- _Exercise aim_: Only one stretch of the data below should be repeated: the lines from the line containing "directions: 0.567 mₑ" through the line containing "## ordered Si₀.₅Ge₂.₅N₄ (space group Cc)", inclusive, exactly as they are.

- _Records from a data source_:
DFT results

With PBEsol (partly with r²SCAN force constants) + T-matrix and Boltzmann transport, we obtain for Te_C in 4H-CSi (4H polytype, quasi-cubic (k) C site, neutral, 1e20 defects/cm³) (remark: the same calculation in r2SCAN missed its lab check; from a small supercell, whose images affect the defect strongly) an in-plane (⊥ c) lattice thermal conductivity at 300 K of 129 W/m·K and a c-axis lattice thermal conductivity κL at 300 K of 116 W/m·K.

DFT results

At the r2SCAN+D3(BJ) level, SnS2 (space group R-3m) (-0.8% biaxial strain in the (0001) plane) shows a calculated bandgap of 1.78 eV. In the lab, unstrained SnS2 (berndtite, P-3m1) shows a band gap of 2.1 eV.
## the reaction cyclo[C(CH2CH3)(SiH)CHCHCHCH]* → (EtCp)* + SiH* on Si-terminated CoSi2(111)
r2SCAN+rVV10//rev-vdW-DF2 results
remark: the same calculation in rev-vdW-DF2 missed its lab check; the barrier may be too low, as DFT didn't follow the whole path
ETS − EIS, with the adsorbed reactant as initial state: 0.69 eV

First-principles data

With DFT-PBEsol, we obtain for TaNbZn6 (Pmm2) a volume of 15 Å³/atom.

With BLYP, we obtain for the (110) surface of SrY3In2 (Pmc21) (14.0 Å film) a density of states within about 0.2 eV of the Fermi level of 0.986 states/eV per atom.

Calculations on Ta substituting for U in Cs2UBr6 (Fm-3m) (1 in 4) with DFT-PBEsol (remark: doubtful) yield a substitution energy of 1.8 eV.

Calculations on a (101) film of Ti5Sb3 (about 7 Å thick, with Nb for the outermost Ti) with DFT (LDA) yield a work function of 4.0 eV.

Calculations on RuRh4Pt7 (P-3m1) with DFT-PBEsol yield a density of states within about 0.4 eV of the Fermi level of 1.491 states/eV per atom.

With DFT (LDA), we obtain for Sc4AsS2 (P2_1/m) a density of states within about 0.4 eV of the Fermi level of 0.621 states/eV per atom.

Calculations on a (10-10) film of Li3YAs2 (about 11 Å thick (on the ordered crystal's own axes)) with HSEsol yield an ionization energy of 4.2 eV.

Calculations on Ta4VMo (P4/mmm) with PET-MAD-S 1.6 (machine-learned potential) yield an energy of formation of -0.1 eV/atom.

Calculations on AgBi2O3F (P2_1/m) with DFT (r2SCAN) yield a lattice constant a of 7.695 Å, a lattice constant b of 3.553 Å and a lattice constant c of 8.590 Å.

Calculations on Ag substituting for Cd (site 3 of 4) in Cd4Zn4Se7Te (P3m1) (1 in 12) with DFT (r2SCAN) yield a substitution energy of 1.0 eV.

Calculations on a (001)-oriented surface of Ca3InGa (Cmcm) (5.3 Å film) with HSEsol yield a calculated band gap of 0.0 eV.

With hybrid DFT (HSE06), we obtain for a sheet of Pt3NiO8 (R-3m) (2 layers) an electron affinity of 6.4 eV.

With DFT (r2SCAN), we obtain for α-Fe2O3 (R-3c) an energy of formation of -1.5 eV/atom. As measured, it has a formation enthalpy of -824.2 kJ/mol (α, 298 K).

With HSE06+D3, we obtain for ZrSnS2Se2 (C2/m) a calculated band gap of 0.6 eV.

Calculations on substitutional Sn on the Bi site (12-fold site) in Ba5Bi2O2 (P4/mmm) (1 in 8) with r2SCAN+D3(BJ) (remark: doubtful) yield a net spin moment of the cell of 0.500 μB and a largest spin moment on one atom of 0.248 μB.

Calculations on HfTiSiGe (P2_1/m) with DFT-PBEsol (remark: without LO-TO splitting) yield a top optical phonon of 437 cm-1.

With hybrid DFT (HSE06), we obtain for MgSnGeO3 (Cm) a median energy of the optical transitions of 6.186 eV.

With r2SCAN+rVV10, we obtain for substitutional Ni on the S site in hexagonal GaS (1 in 16) a substitution energy of 3.3 eV.

Calculations on a neutral Ag-on-Pd antisite defect (site 4 of 4) in PtPd9Ag2 (P4/mmm) (24-atom cell, from the pure elements) with PET-OMat-S (machine-learned potential) yield a defect formation energy of 0.0 eV.

Calculations on substitutional Co on the Rh site (4-fold site) in Yb4Rh7Ge6 (Im-3m) (1 in 14) with DFT-PBEsol yield a density of states within about 0.4 eV of the Fermi level of 3.196 states/eV per atom, a spin polarisation near the Fermi level of -22.84 %, a net spin moment of the cell of 1.979 μB and a largest spin moment on one atom of 0.227 μB.

With DFT-PBEsol, we obtain for La2CoGe2 (C2/m) a density of states within about 0.4 eV of the Fermi level of 0.832 states/eV per atom.

Calculations on the neutral In vacancy (next to 4 P) in In3Al2NP4 (Cm) (30-atom cell, from the pure elements) with hybrid DFT (HSE06) (remark: doubtful: it includes the strain energy of another functional's geometry) yield a defect formation energy of 4.4 eV.

Calculations on HfMo2Ti2S5Se5 (Cm) with rVV10 yield an energy of formation of -1.0 eV/atom.

Calculations on a (010)-oriented surface of FrAsH (C2/m) (8.6 Å film) with HSEsol yield a calculated band gap of 0.2 eV.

WTiC$_2$ (P3m1, No. 156), at the lattice parameters of WSiC$_2$ by SCAN → DOS within ~0.2 eV of E$_F$ 0.580 states/eV per atom, mean carrier speed at the Fermi energy 3.610 10⁵ m/s
AuInTe$_2$ (P3m1, No. 156) by PBEsol → volume 32.9 Å^3/atom
anti-Th3P4-type La$_4$Sb$_3$, -2.4% strain along the [111] axis, no transverse cell relaxation by PBE → DOS within ~0.4 eV of E$_F$ 0.931 states/eV per atom, strain energy 5.212 meV/atom, applied uniaxial stress (σ > 0 for tension) -2.191 GPa
ordered Li$_3$P$_{0.5}$As$_{0.5}$ (P-6m2, No. 187), biaxially strained by +1.5% in the (10-10) plane by PBE → cell parameter along the c axis 7.817 Å, D$_{calc}$ 1.923 g/cm^3, mean nearest-neighbor separation 2.525 Å, shortest As–neighbor distance in the first coordination shell 2.490 Å, maximum distance from As to its first-shell neighbors 2.852 Å, out-of-plane strain normal to (10-10) -0.402 %
ordered Sn$_{0.75}$Si$_{0.25}$O$_2$ (R-3, No. 148) by r2SCAN → harmonic mean of the directional hole effective masses 2.201 m0
VO$_2$ (Pmc2$_1$, No. 26) by revTPSS (remark: not the ground state) → volume 10.8 Å^3/atom; vs experiment: VO2 (P21/c): volume 9.84 Å³/atom (diffraction)
ordered Cd$_{0.125}$Zn$_{0.875}$Te (R3m, No. 160), biaxially strained by +2% in the (0001) plane by PET-OMAD-S (machine-learned potential) → strain energy 6.500 meV/atom, mean in-plane stress σ$_∥$ (positive = tensile) 1.775 GPa
Y$_2$In$_3$GaN$_6$ (Cm, No. 8) by LDA → electron band mass 0.24 m0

Calculated properties

## ordered AlP₀.₇₅Sb₀.₂₅ (space group Cm), +3.6% shear deformation between [010] and [001]
WC results
hole effective mass m_h* harmonically averaged over directions: 0.277 mₑ
strain energy: 4.008 meV/atom
shear stress: 1.570 GPa

## ordered GaP₀.₄As₀.₆ (space group I-4m2), [100] axis strained uniaxially by -1%
vdW-DF-C09 results
hole effective mass m_h* harmonically averaged over directions: 0.103 mₑ

## AsB₃O₆ (space group C2), [001] axis strained uniaxially by +2%
GLLB-SC results
remark: doubtful
hole effective mass m_h* harmonically averaged over directions: 3.930 mₑ

## B₂NP (space group R3m)
DFT-PBE results
hole effective mass m_h* harmonically averaged over directions: 0.301 mₑ
Hill shear modulus: 183.0 GPa
Young's modulus E in the Hill approximation: 426.9 GPa
stiffness matrix element C11: 425.3 GPa
stiffness matrix element C12: 99.34 GPa

## lead tin hafnium oxide Pb₂SnHfO₆ (space group P4/mmm)
LAK results
remark: doubtful
hole effective mass m_h* harmonically averaged over directions: 1.562 mₑ

## SnPtS4, sheet
optB88-vdW results
hole effective mass m_h* harmonically averaged over directions: 0.483 mₑ

## hafnium platinum sulfide HfPtS₄ (space group P2/m), -0.8% isotropic strain within the (001) plane
DFT-PBEsol results
hole effective mass m_h* harmonically averaged over directions: 0.567 mₑ

## ZnSnO₃ (zinc tin trioxide) (space group C2/m), 3 GPa
DFT-PBE results
remark: doubtful: the differences between the cells may be largely numerical noise or rounding
hole effective mass m_h* harmonically averaged over directions: 2.977 mₑ

## ordered Si₀.₅Ge₂.₅N₄ (space group Cc)
DFT-PBE results
remark: doubtful
hole effective mass m_h* harmonically averaged over directions: 1.535 mₑ

## potassium magnesium yttrium nitride KMgYN₂ (space group P-4m2), 3 GPa
DFT-PBE results
hole effective mass m_h* harmonically averaged over directions: 2.474 mₑ

## cesium rubidium oxide CsRbO (space group F-43m)
DFT-PBEsol results
hole effective mass m_h* harmonically averaged over directions: 2.331 mₑ
Hill shear modulus: 6.22 GPa
Young's modulus E in the Hill approximation: 17.31 GPa
stiffness matrix element C11: 64.86 GPa
stiffness matrix element C12: 7.25 GPa

## H-lanthanum orthoborate, [001] axis strained uniaxially by -1%
mBJ results
hole effective mass m_h* harmonically averaged over directions: 1.691 mₑ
Simulation summary

Within r2SCAN, Ru4Hf3Er (Im-3m) is found to have a volume of 17.2 Å³/atom.
Within G₀W₀@r²SCAN, BPO3 (R3) is found to have a calculated least direct gap by G0W0 with spin-orbit coupling of 7.79 eV and a calculated excess of the least direct gap over the band gap by G0W0 with spin-orbit coupling of 0.61 eV.
Within r2SCAN, the (11-23) surface of Ca2Rh3In (R-3m) is found to have a work function of 3.53 eV.
Within strained cells' levels (r²SCAN, without spin-orbit coupling), indium sulphide (P3_112) (temperature: 300, bands: hse06, carriers: electrons, doping: 19) is found to have an electrons' deformation potential of 0.5 eV.
BaNaBr3 (Cmcm) was studied in r2SCAN, where its density equals 4.13 g/cm³, its energy above competing phases equals 17 meV/atom and its cohesive energy equals 3.66 eV/atom.
NaCa2Y2AsS4 (C2/m) was studied in r²SCAN+rVV10, where its volume equals 23.0 Å³/atom.
Within r²SCAN+rVV10, Pd2Li4GeTe (P-4m2) is found to have a shear modulus of 28 GPa and a Young's modulus of 73 GPa.
HfLu3Te4 (Pm-3m) was studied in r²SCAN+rVV10, where its bulk modulus equals 75 GPa.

Simulation summary

compound	case	theory	remark	E(TS) − E(adsorbed state) [eV]	ΔE$_{TS}$ (relative to the separated reactants) [eV]	overall barrier height, max(E$_{j}$ − E$_{i}$) for state j after state i [eV]
mono-Br-terminated Si(100)-(2×1) (one Br bonded to each dimer atom)	etch step (*Si)2(*SiBr)SiBr + Br2(g) → (*Si)2SiBr2 + *SiBr2 (Br2 breaking the Si-Si dimer bond), 1.18 nm² supercell	HSE06-D3(BJ)//r2SCAN+rVV10	r2SCAN+rVV10 missed its lab check on barriers; a lower path may exist	1.01	0.73	1.01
DFT results

compound	case	method	remark	result
clean (0001) surface of ruthenium	reaction HfCl4 → HfCl3* + Cl* at a full inhibitor layer of methanethiol (bound by MeSH → CH3S* + ½ H2; 6.3 per nm²), less one molecule per cell,, 1.57 nm² periodic slab model	r2SCAN+rVV10	an unconfirmed saddle; the inhibitors move aside, over an unknown barrier	reacting Hf-Cl distance at the transition state 3.47 Å; reacting Hf-Ru distance at the transition state 2.87 Å; reacting Cl-Ru distance at the transition state 3.19 Å
clean (111) surface of copper	reaction HfCl4 → HfCl3* + Cl* at a full inhibitor layer of CF3COOH (bound by CF3COOH → C2O2F3* + ½ H2; 6.1 per nm²), less one molecule per cell,, 1.48 nm² periodic slab model	r2SCAN+rVV10	the inhibitors move aside, over an unknown barrier	reacting Hf-Cl distance at the transition state 3.29 Å; reacting Cl-Cu distance at the transition state 3.07 Å
clean (110) surface of tungsten	reaction HfCl4 → HfCl3* + Cl* at a full inhibitor layer of HCOOH (bound by HCOOH → CHO2* + ½ H2; 7.4 per nm²), less one molecule per cell,, 1.48 nm² periodic slab model	r2SCAN+rVV10	-	reacting Hf-Cl distance at the transition state 2.94 Å; reacting Hf-W distance at the transition state 4.31 Å; reacting Cl-W distance at the transition state 2.49 Å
DFT results

compound  symmetry  system  theory  result
TaBeB(10-12) surface  P6_3/mmc, #194  slab: large  the study of adsorption in BEEF-vdW (on RPBE's structures)  BEEF-vdW error estimate for E_ads(O) 0.30 eV
CuAu-I-type MnPt(101) surface  -  -  the study of adsorption in BEEF-vdW (on RPBE's structures)  BEEF-vdW error estimate for E_ads(O) 0.22 eV; BEEF-vdW error estimate for E_ads(N) 0.29 eV; BEEF-vdW ensemble uncertainty in the adsorption energy difference between N and O 0.21 eV
CaAg2(011) surface  Imma, #74  -  the study of adsorption in BEEF-vdW (on RPBE's structures)  BEEF-vdW error estimate for E_ads(O) 0.39 eV; σ(E_ads) of OOH from the BEEF-vdW ensemble 0.40 eV; BEEF-vdW ensemble uncertainty in the adsorption energy difference between O and OOH 0.25 eV
Hf4PdAg(001) surface  P4/mmm, #123  -  the study of adsorption in BEEF-vdW (on RPBE's structures)  BEEF-vdW error estimate for E_ads(O) 0.36 eV; σ(E_ads) of OOH from the BEEF-vdW ensemble 0.31 eV; BEEF-vdW ensemble uncertainty in the adsorption energy difference between O and OOH 0.25 eV
Hf5ZnSb3(10-10) surface  P6_3/mcm, #193  -  the study of adsorption in BEEF-vdW (on RPBE's structures)  BEEF-vdW error estimate for E_ads(O) 0.33 eV
Fe4CoAl2  R-3m  (11-20) surface  the study of adsorption in BEEF-vdW (on RPBE's structures)  BEEF-vdW error estimate for E_ads(O) 0.37 eV
β1-PdZn(101) surface  -  -  the study of adsorption in BEEF-vdW (on RPBE's structures)  BEEF-vdW error estimate for E_ads(O) 0.22 eV; σ(E_ads) of OOH from the BEEF-vdW ensemble 0.29 eV; BEEF-vdW ensemble uncertainty in the adsorption energy difference between O and OOH 0.16 eV
Heusler YAg2In(110) surface  -  -  the study of adsorption in BEEF-vdW (on RPBE's structures)  BEEF-vdW error estimate for E_ads(O) 0.23 eV
TiAl3-type TaGa3(112) surface  -  -  the study of adsorption in BEEF-vdW (on RPBE's structures)  BEEF-vdW error estimate for E_ads(O) 0.23 eV
VMo(010) surface  Cmmm, #65  -  the study of adsorption in BEEF-vdW (on RPBE's structures)  BEEF-vdW error estimate for E_ads(O) 0.19 eV; BEEF-vdW error estimate for E_ads(N) 0.29 eV; BEEF-vdW ensemble uncertainty in the adsorption energy difference between N and O 0.31 eV
Zr5Si3N(11-22) surface  P6_3/mcm, #193  -  the study of adsorption in BEEF-vdW (on RPBE's structures)  BEEF-vdW error estimate for E_ads(O) 0.38 eV
Pt3Se4  R-3m  (0001) surface  the study of adsorption in BEEF-vdW (on RPBE's structures)  BEEF-vdW error estimate for E_ads(O) 0.07 eV; σ(E_ads) of OOH from the BEEF-vdW ensemble 0.27 eV; BEEF-vdW ensemble uncertainty in the adsorption energy difference between O and OOH 0.21 eV
Chevrel-phase Mo3Se4(10-11) surface  -  -  the study of adsorption in BEEF-vdW (on RPBE's structures)  BEEF-vdW error estimate for E_ads(O) 0.37 eV; σ(E_ads) of OOH from the BEEF-vdW ensemble 0.43 eV; BEEF-vdW ensemble uncertainty in the adsorption energy difference between O and OOH 0.20 eV
NdPt  Cmcm  (010) surface  the study of adsorption in BEEF-vdW (on RPBE's structures)  BEEF-vdW error estimate for E_ads(O) 0.35 eV
Co23B6  Fm-3m  (111) surface  the study of adsorption in BEEF-vdW (on RPBE's structures)  BEEF-vdW error estimate for E_ads(O) 0.20 eV
Sr2Cu3O5(010) surface  Cmmm, #65  slab: large  the study of adsorption in BEEF-vdW (on RPBE's structures)  BEEF-vdW error estimate for E_ads(O) 0.14 eV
Simulation summary

- trigonal K₂MgCoH₆ (space group P3̄m1, #164): r2SCAN+rVV10 electronic DOS in a window of about ±0.2 eV centered on the Fermi energy 0.296 states/eV per atom
- orthorhombic FeCo₂B (space group Pnma, #62), (100) biaxial strain, ε = +0.5%: PBEsol+DMFT theoretical band gap 0.00 eV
[transition-state theory on r²SCAN+rVV10 (no better than guessing on published processes)] clean Cu(111) compared with amorphous Ta2O5 with an OH density of 4.7 nm⁻², initial uptake of Hf(NO3)4 with no inhibitor, 10 Pa precursor partial pressure (remark: this method missed its lab check on sticking probabilities; first steps on ideal surfaces, not a film's selectivity; one patch of a glass that a learned potential made; the slab has a lower form; this approach missed its lab check on selectivity; uptake on Cu(111) may be too high; uptake on Ta2O5 may be too high): log10 of the ratio of the uptake rate on Cu(111) to that on Ta2O5 at 150 °C = 0.0, log10 of the ratio of the uptake rate on Cu(111) to that on Ta2O5 at 250 °C = 0.0, log10 of the ratio of the uptake rate on Cu(111) to that on Ta2O5 at 350 °C = 0.0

- _Written solution_:
hole effective mass m_h* harmonically averaged over directions: 0.567 mₑ

## ZnSnO₃ (zinc tin trioxide) (space group C2/m), 3 GPa
DFT-PBE results
remark: doubtful: the differences between the cells may be largely numerical noise or rounding
hole effective mass m_h* harmonically averaged over directions: 2.977 mₑ

## ordered Si₀.₅Ge₂.₅N₄ (space group Cc)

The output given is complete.